Is the electron wave function defined during photon emission I have heard the term quantum leap to describe the (instantaneous?) transition from a higher energy orbital to a lower energy orbital. Yet, I understand that this transition time has now been quantified in certain experiments.
So, it is not a leap? Is the electron wavefunction defined during this transition?
 A: If two otherwise independent systems interact for a short time then they have a definite state before and after the interaction but not during it. During the interaction, only the joint system consisting of both have a well-defined state and evolution (in the tensor product of the two state spaces).
This joint evolution begins with psi_1 tensor psi_2 and ends with a superposition of many of these, of which one will be realized with the probability computed by Born's rule. 
Before the interaction is completed and Nature made the choice of which result to produce, there is only the superposition. None of the possibilities participating in the superposition is definite before completion of the interaction and the subsequence collapse (due to the interaction with theenvironment) - so assigning wave functions during this time is completely arbitrary and hence spurious.

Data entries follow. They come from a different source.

Calculated properties

At the DFT-PBE level, alpha-CsCl (Pm-3m) shows a longitudinal speed of sound in a polycrystal of 2.596 km/s, a transverse speed of sound in a polycrystal of 1.456 km/s and an elastic Debye temperature of 143.8 K. Experimentally, CsCl (Pm-3m) has a longitudinal speed of sound of 2.839 km/s (CsCl structure, polycrystal, derived from elastic constants and density, VRH average), a transverse speed of sound of 1.586 km/s (CsCl type, 298 K, Hill average from single-crystal constants, ultrasonic pulse) and a Debye temperature of 159 K (from elastic constants).
According to DFT-r2SCAN, Lu4S5O (C2) has a mean distance from S to its 4 nearest neighbours of 2.682 Å and a mean distance from O to its 4 nearest neighbours of 2.338 Å.
According to PBE+D3, a nanosheet of SrSbSe3 has an electron affinity of 4.8 eV.
According to MACE-MPA-0 (machine-learned potential), the InGaAlSb3 (11-20) surface (P3m1, no. 156) (t_film = 8.9 Å) has a surface energy of 0.4 J/m2.
At the vdW-DF-C09 level, the FeB-type TiSi (100) surface (t_film = 9.7 Å) shows a density of states within about 0.2 eV of the Fermi level of 0.558 states/eV per atom.
According to DFT-PBE, Ti5Ge3 (P63/mcm) has a density of states within about 0.4 eV of the Fermi level of 0.770 states/eV per atom.
According to DFT-PBEsol, SnPbZrTiO6 (Pmm2, no. 25) (remark: doubtful: the cell and its end members may not have kept one structure) has an energy of mixing from Pb2ZrTiO6 and Sn2ZrTiO6 in the P4mm structure of -0.415 meV/atom.
According to DFT-PBE, gold incorporated on the copper sublattice in AgCuAl2 (R3m, no. 160) (25% Au substitution) has a density of states within about 0.4 eV of the Fermi level of 0.318 states/eV per atom.
According to DFT-PBE, ordered Sn0.875Ge0.125 (P-43m, no. 215) has a bulk modulus of 38 GPa.
At the MEAM (force field) level, the CoAl (10-11) surface (R-3m, no. 166) (t_film = 7.0 Å) shows a surface energy of 1.3 J/m2.
At the PET-OMat-S (machine-learned potential) level, Sc2SnGeSb2Te8 (C222, no. 21) shows a formation energy of -0.4 eV/atom.
According to DFT (LDA), the VSiC2 (11-20) surface (R3m, no. 160) (t_film = 4.6 Å) has a density of states within about 0.2 eV of the Fermi level of 0.413 states/eV per atom.
According to PET-OMAD-S (machine-learned potential), ordered W0.875Mo0.125 (P-4m2, no. 115) has a volume of 16 Å³/atom.
At the DFT-PBEsol level, Sr4AlGaTa2O12 (P4/m, no. 83) (remark: doubtful) shows a hole mass (harmonic mean over directions) of 2.755 m_e.
At the DFT (LDA) level, antimony incorporated on the germanium sublattice (site 6 of 7) in ordered Ge0.875Sn0.125 (P3m1, no. 156) (site fraction 1/28) shows a lattice constant a of 4.088 Å, a lattice constant c of 13.32 Å, a mean distance from the doped site to its 4 nearest neighbours of 2.644 Å and a change in volume per atom of 1.932 %.
At the DFT-r2SCAN level, the (110) surface of tetragonal SrC2 (I4/mmm) (5.8 Å film) shows an electron affinity of 2.5 eV.
According to rSCAN, Zn2Cd2TeSe2S (P2) (remark: doubtful: it includes the strain energy of another functional's geometry) has an energy of mixing from Zn4TeSe2S and Cd4TeSe2S in the P-42m structure of 14.29 meV/atom.
According to HSE06@PBE, the wurtzite GaP (11-20) surface (P6_3mc, no. 186) (t_film = 7.7 Å) has a computed band gap of 2.4 eV. As measured, GaP (P63mc) has a band gap of 2.19 eV (nanostructure, film, 10 K, photoluminescence excitation).
At the r2SCAN+rVV10 level, a nanosheet of BN (P-6m2, no. 187) (2L) (remark: doubtful) shows an ionization energy of 6.1 eV.
According to DFT-PBEsol, Cs2Pd2PtS4 (Fmmm, no. 69) has a mean electron effective mass of 1.41 m_e.
According to DFT-PBEsol, the (110) surface of TaP (I41md) (5.9 Å film) (remark: doubtful: it includes the strain energy of another functional's geometry) has a surface energy of 2.6 J/m2.
At the DFT-PBEsol level, ThB6 (Pm-3m, no. 221) shows a density of states within about 0.4 eV of the Fermi level of 0.251 states/eV per atom.
According to r2SCAN+D3(BJ)+SOC, gallium incorporated on the rhenium sublattice in HgReO3 (Pm-3m, no. 221) (site fraction 1/8) (remark: doubtful: it includes the strain energy of another functional's geometry) has a substitution energy of -1.2 eV.
At the SevenNet-0 (machine-learned potential) level, neutral antisite gallium on the phosphorus sublattice (next to 3 Ga and 1 In) in ordered In0.5Ga0.5P (Pmn2_1, no. 31) (in-plane strain: -2.25% biaxial, plane: (001), cell size: 32 atoms, μi = μi(pure element)) shows a formation energy of 1.3 eV.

In particular this is the case for a quantum leap. The system has well-defined states before and after the jump, but during the jump only the state of a bigger system incorporationg at least some degrees of freedom from the electromagnetic field is meaningful. 
A: 
So, it is not a leap? Is the electron wavefunction defined during this transition?

Let $\vert \psi_+\rangle$ and $\vert\psi_-\rangle$ the wavefunctions of the electron before, and after the quantum transfer. You therefore have a superposition of the wavefunctions
$\vert \Psi \rangle = a(t) \vert \psi_+\rangle + b(t)\vert\psi_-\rangle$ and we know that the norm of that superposition must be 1. We also can assume
$\vert \Psi_{t=0} \rangle = \vert \psi_+ \rangle $
and
$\vert \Psi_{t=T} \rangle = \vert \psi_- \rangle $
Due to the constraint of $\Vert \vert \Psi \rangle \Vert = 1$ we therefore know that $a(t)^2 + b(t)^2 = 1 \Rightarrow b(t)^2 = 1 - a(t)^2$ 
In the case of "leap" the function a, b are step functions. But instead of step any function goes for which $a(t)^2 + b(t)^2 = 1$. That could be sin and cos for example, but there a few others as well.
There you have it: The wave function of the electron in transistion state is the superposition of the wavefunctions before and after the transition, weighted by a transfer function. To determine the exact nature of the transfer function one has to dive into QED.